The Canadian Public Accountability Board issued another report this week, and sugarcoated as it was, it revealed some familiar north-of the-border auditing issues for the Big Four.

The CPAB, Canada's answer to the U.S. Public Company Accounting Oversight Board, is required to submit at least one public report annually. Its first, released in October 2004, focused more generally on the work the Big Four accounting firms were doing. The second report was based on the inspection of 23 public accounting firms, which collectively audit more than 5,500 public companies, about 80 percent of Canada's public companies.

In those reports, the CPAB recommended nearly across the spectrum that substantial improvements needed to be made to firm's internal controls, their tendency to accept clients that pose an unacceptable risk and their failure to implement new auditor independence rules.

The reports struck a chord familiar to anyone who has read the recent reviews of auditors working in the United States.

The CPAB's latest, released just in time for the holidays, again revisits the job being done by the Big Four. After flipping through a few pages praising the firms' "strong quality leadership," "tone at the top," and "generally effective controls over client acceptance and continuance, human resources and quality monitoring," the gist of the report is finally revealed.

Reminiscent of the PCAOB's first inspection reports, just issued this fall, the Canadian inspections found more than a little fault in the 87 audits examined. Five audits were deemed "unacceptable," with each of the Big Four being responsible for at least one of the files. Here are some of the CPAB report's other lowlights:

"In all five cases, the common shortcoming was insufficient appropriate audit evidence to support the unqualified audit opinion that was given. One of these cases involved a material misstatement in the financial statements ... In addition to the fundamental problem of insufficient evidence to support the opinion that was given, some of these audits had other areas of serious weakness. For example, one file had an incomplete summarization of errors detected during the audit, and a failure to follow the advice that was received from national office technical experts ... Another file had a large number of planned audit steps that had not been completed and incomplete work papers that gave the overall impression of poor supervision and review ... there was a significant number of other engagements where, although CPAB was able to accept the file in its totality, the quality of the working paper files was below standard. For a number of these engagements, CPAB recommended that appropriate remedial action be taken, such as obtaining further evidence to support the firm's audit report ... [and] the file be cleared by a relevant partner of the firm with quality responsibilities."

Audits, as a matter of course, are tricky things, requiring CPAs to have access to a wide range of internal documents, accountants with extraordinary levels of technical expertise, and firms to be willing to expose themselves to a certain amount of liability and responsibility.
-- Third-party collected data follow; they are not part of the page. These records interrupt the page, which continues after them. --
| compound | symmetry | method | reflectance (450 nm) [%] | reflectance (550 nm) [%] | reflectance (633 nm) [%] | reflectance (650 nm) [%] |
|---|---|---|---|---|---|---|
| Ca2Ag3Al5 | P-4m2 | r2SCAN | 67 | 62 | 63 | 62 |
## rutile-type manganese(II) fluoride
BLYP results
remark: of the electrons alone, at long wavelengths
RI: 1.69
Δn: 0.0119
expt.: refractive index 1.476 (rutile, single crystal), size of the birefringence 0.029 (at 632 nm)

## delta-aluminum oxyhydroxide in Pmn21
LAK results
calculated VBM–CBM gap: 6.84 eV

## B20 manganese monosilicide in P213
SCAN results
formation energy per atom: -0.34 eV per atom
expt.: formation enthalpy -14.48 kcal/mol (298 K)

## c-zirconium(IV) nitride in I-43d
HSE results
volume: 10.9 Å3/atom
expt.: volume 10.94 Å³/atom (diffraction)

## In2Te3 in Imm2, on the r2SCAN+rVV10 structure
G₀W₀@PBE results
calculated minimum direct band gap: 0.94 eV
expt.: In2Te3 (F-43m): smallest direct gap 1.14 eV (298 K)

## fcc rhodium
GGA-PBE results
bulk elastic modulus: 259 GPa
expt.: bulk modulus 271 GPa (fcc)

## CsBi4Te6 in C2/m
BLYP results
remark: it relaxed far from the starting structure
calculated minimum direct band gap: 0.51 eV
expt.: band gap 0.1 eV (approximate value)

## Li2BeF4 in R-3
r2SCAN+D3 results
formation energy per atom: -3.34 eV per atom
expt.: formation enthalpy -2274 kJ/mol (298 K)

## orthorhombic gadolinium aluminate
vdW-DF3-opt2 results
bulk elastic modulus: 194 GPa
expt.: bulk modulus 203 GPa (perovskite, isotropic aggregate)

## rock-salt sodium iodide
PET-OMAD, harmonic, on a structure that the potential relaxed and DFT didn't results
remark: without LO-TO splitting
highest phonon wavenumber at q = 0 (without LO–TO splitting): 114 cm⁻¹
expt.: NaI (Fm-3m): highest zone-centre phonon 115 cm⁻¹ (film, far-infrared transmission)

## hexagonal Y5Sn3 in P63/mcm
RPBE results
volume: 29.5 Å3/atom
expt.: volume 28.03 Å³/atom (diffraction)

## rock-salt SrO in Fm-3m
revPBE results
highest Γ phonon frequency (with NAC): 437 cm⁻¹
νLO(Γ): 437 cm⁻¹
expt.: zone-centre LO phonon 487 cm⁻¹ (cubic)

Within r2SCAN meta-GGA, Sc4Ir5Ga (P4/mmm) is found to have a rigidity modulus of 77.3 GPa, an E-modulus of 204 GPa, a Poisson's ratio (μ) of 0.32, a calculated density of 12.6 g/cm³, a K of 191 GPa and an elastic anisotropy (universal index) of 0.55.
Y2CoRuZn (Imm2) was studied in r2SCAN meta-GGA, where its rigidity modulus equals 32.0 GPa, its E-modulus equals 86.3 GPa, its Poisson's ratio (μ) equals 0.35, its calculated density equals 6.93 g/cm³, its K equals 94.5 GPa and its elastic anisotropy (universal index) equals 0.37.
ordered Rh2ZnSn0.5Si0.5 (P4/mmm) was studied in r2SCAN meta-GGA, where its rigidity modulus equals 81.1 GPa, its E-modulus equals 215 GPa, its Poisson's ratio (μ) equals 0.33, its calculated density equals 10.3 g/cm³, its K equals 207 GPa and its elastic anisotropy (universal index) equals 0.57.
CaAs (P63/mmc) was studied in r2SCAN+rVV10, where its rigidity modulus equals 34.8 GPa, its E-modulus equals 85.8 GPa, its Poisson's ratio (μ) equals 0.23, its calculated density equals 3.71 g/cm³, its K equals 53.9 GPa and its elastic anisotropy (universal index) equals 0.14.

That's part of the reason why the Big Four remain the Big Four, overseeing ridiculously high percentages of market capitalization in both the United States and Canada.
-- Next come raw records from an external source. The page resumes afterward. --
compound; space group; case; measured; functional; remark; result
MgSc2C2; P-6m2; -; -; HSEsol; -; calculated lowest direct band-gap energy E_dir 0.694 eV
SnSi2CGe2; P3m1; -2% biaxial strain in the (0001) plane; -; r2SCAN; -; "elastic strain energy 11.59 meV atom⁻¹; ⟨σ∥⟩ (tension positive) -4.946 GPa"
Ti2VSnSe8; P-3m1; on the lattice of Hf2VSnSe8; -; vdW-DF-cx; -; "D(E) averaged from about 0.4 eV below to about 0.4 eV above EF 0.452 states/eV per atom; near-EF spin polarization 39.79 %; largest local magnetic moment (spin contribution) 1.371 μ_B"
SnGeInSb3Te8; Pm; on the lattice of SnGeBiSb3Te8; -; HSE06; -; calculated band gap 0.00 eV
RbYV2O6; P4/mmm; -; -; HSE06; -; calculated band gap 0.00 eV
PbCaZrNbO6; F-43m; -; -; SevenNet-0 (machine-learned potential); -; average volume per atom 14.1 Å3/atom
fcc iron; Fm-3m; -; bulk modulus 127 GPa (fcc, zero-pressure value from linear pressure fit, synchrotron X-ray diffraction); PBE; doubtful; bulk modulus B0 212 GPa
NdMn2Si2; I4/mmm; +1.5% uniaxial strain along [110]; unstrained NdMn2Si2 (I4/mmm): a = 4.003, c = 10.716 Å (diffraction); PBEsol; -; "cell length a 3.904 angstrom; c 10.38 angstrom; mass per unit volume 6.515 g/cc; average nearest-neighbor distance 2.485 angstrom; minimum first-shell coordination distance d_min of Nd 3.029 angstrom; longest center-to-vertex distance in the Nd coordination polyhedron 3.247 angstrom"
ZrRuN2; R-3m; +1% biaxial strain in the (0001) plane; -; PBE; without LO-TO splitting; highest phonon wavenumber at q = 0 (without LO–TO splitting) 557 cm⁻¹
InB5N6; Amm2; -; -; r2SCAN+rVV10; -; calculated band gap 0.94 eV
orthorhombic dinickel silicide; -; -0.5% uniaxial strain along [001]; "Ni2Si (orthorhombic Co2Si-type, Pnma): a = 7.061, b = 4.992, c = 3.741 Å (300 K, Pbnm setting, powder x-ray diffraction, on the paper's own axes); unstrained Ni2Si (Pnma): density 7.405 g/cm³ (X-ray)"; PBEsol; -; "cell length a 4.925 angstrom; lattice parameter b 3.705 angstrom; c 6.973 angstrom; mass per unit volume 7.593 g/cc; average nearest-neighbor distance 2.298 angstrom; minimum first-shell coordination distance d_min of Ni 2.285 angstrom"
BiSe2; Pa-3; -; -; SCAN; doubtful; D(E) averaged from about 0.4 eV below to about 0.4 eV above EF 0.801 states/eV per atom
Zn2InAl3O8; R-3m; +3.6% shear strain between [1-100] and [0001]; -; PBE+D3(BJ); -; directionally averaged hole effective mass (harmonic mean) 1.705 m₀
WVO4; Cmmm; spins ferromagnetic; -; LDA+U; -; average volume per atom 10.5 Å3/atom
rock salt silver fluoride; Fm-3m; +1% biaxial strain in the (110) plane, other dimensions held; -; PBEsol; -; "average Fermi velocity 2.119 10⁵ m/s; elastic strain energy 0.780 meV atom⁻¹; ⟨σ∥⟩ (tension positive) 1.457 GPa"
magnesium metasilicate (MgSiO3); C2/m; -; MgSiO3 (R-3): highest zone-centre phonon 802 cm⁻¹ (powder, 293 K, Raman spectroscopy); r2SCAN+D3(BJ)-ATM; without LO-TO splitting; highest phonon wavenumber at q = 0 (without LO–TO splitting) 1055 cm⁻¹
K2Cu2SeTe; P4mm; -; -; r2SCAN; -; E_form -0.67 eV atom⁻¹
GeSi6; R3m; -; -; PBE; -; electron effective mass 0.29 m₀
Hf2Zr2SnSe10; R-3m; -; -; MACE-MPA-0 (machine-learned potential); doubtful: it relaxed to a cell whose proportions differ from the given one's by over 8%; bulk modulus B0 48 GPa
NbMo2CN2; P-6m2; +1% biaxial strain in the (11-20) plane; -; PBEsol; -; average volume per atom 10.4 Å3/atom
B2 IrGa; -; on the lattice of IrAl; -; LDA; -; calculated band gap 0.00 eV
purple plague (AuAl2); -; -; -; PBEsol; -; "D(E) averaged from about 0.2 eV below to about 0.2 eV above EF 0.307 states/eV per atom; average Fermi velocity 10.87 10⁵ m/s"
double perovskite Cs2AgInF6; -; +1.5% uniaxial strain along [001]; -; r2SCAN; -; electron effective mass 0.45 m₀
Ge3SiO8; R-3; +2.4% biaxial strain in the (0001) plane, other dimensions held; -; PBEsol; -; "average nearest-neighbor distance 1.885 angstrom; minimum first-shell coordination distance d_min of Ge 1.932 angstrom; longest center-to-vertex distance in the Ge coordination polyhedron 1.993 angstrom"
Ba3RuCrO7; I4mm; -; -; PBE+U; -; net spin moment 0.00 μ_B/atom
PbZnTe2; R-3m; -; -; PET-MAD-S 1.6 (machine-learned potential); without LO-TO splitting; highest phonon wavenumber at q = 0 (without LO–TO splitting) 121 cm⁻¹
Ag2AlInTe4; I-4; -0.8% biaxial strain in the (001) plane; -; r2SCAN; -; out-of-plane strain ε⊥ for the (001) orientation 1.086 %
GdPtHgZn; F-43m; -; -; r2SCAN; -; "D(E) averaged from about 0.2 eV below to about 0.2 eV above EF 0.519 states/eV per atom; average Fermi velocity 7.505 10⁵ m/s; near-EF spin polarization 3.36 %; largest local magnetic moment (spin contribution) 7.073 μ_B"
klockmannite CuSe; P63/mmc; -0.8% biaxial strain in the (0001) plane; -; PBEsol; -; out-of-plane strain ε⊥ for the (0001) orientation 0.362 %
Pb2HfTiO6; I4/m; -; -; PBEsol; doubtful; electron effective mass 0.84 m₀
MgZn4O5; R3m; -; -; rigid-ion Morse (force field); -; "elastic stiffness constant C44 31.44 GPa; Hill-averaged Poisson ratio 0.385; polycrystalline longitudinal sound velocity 6.111 km s⁻¹; aggregate shear-wave velocity VS 2.646 km s⁻¹; Debye characteristic temperature from elastic data 391.6 K"
Sc6InB2Sb; P4/mmm; -; -; PET-OMAD-S (machine-learned potential); -; minimum optical phonon frequency ω_min at the Γ point (imaginary modes negative) 84.86 cm⁻¹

Change can't be expected to happen overnight, but its hard to tell from the outside looking in whether the oversight boards are filled with nitpicky inspectors, or whether the Big Four aren't doing the properly doing the jobs they're paid the big money to do. The judgment gets even trickier to sort out when these public reports are being released more than a year after the inspection took place and the players remain largely anonymous.

A year from now, maybe the small audit samplings that make their way under the regulators' microscopes will receive glowing reviews across the board. Until that happens, I hope the boards inspecting both stateside and up north subtract a few of the needless niceties from their reports and offer up some sort of real and easily understandable comparison as to how well the Big Four are truly performing audit-wise. The tone at the top is all well and fine, but most of us care more about the bottom line.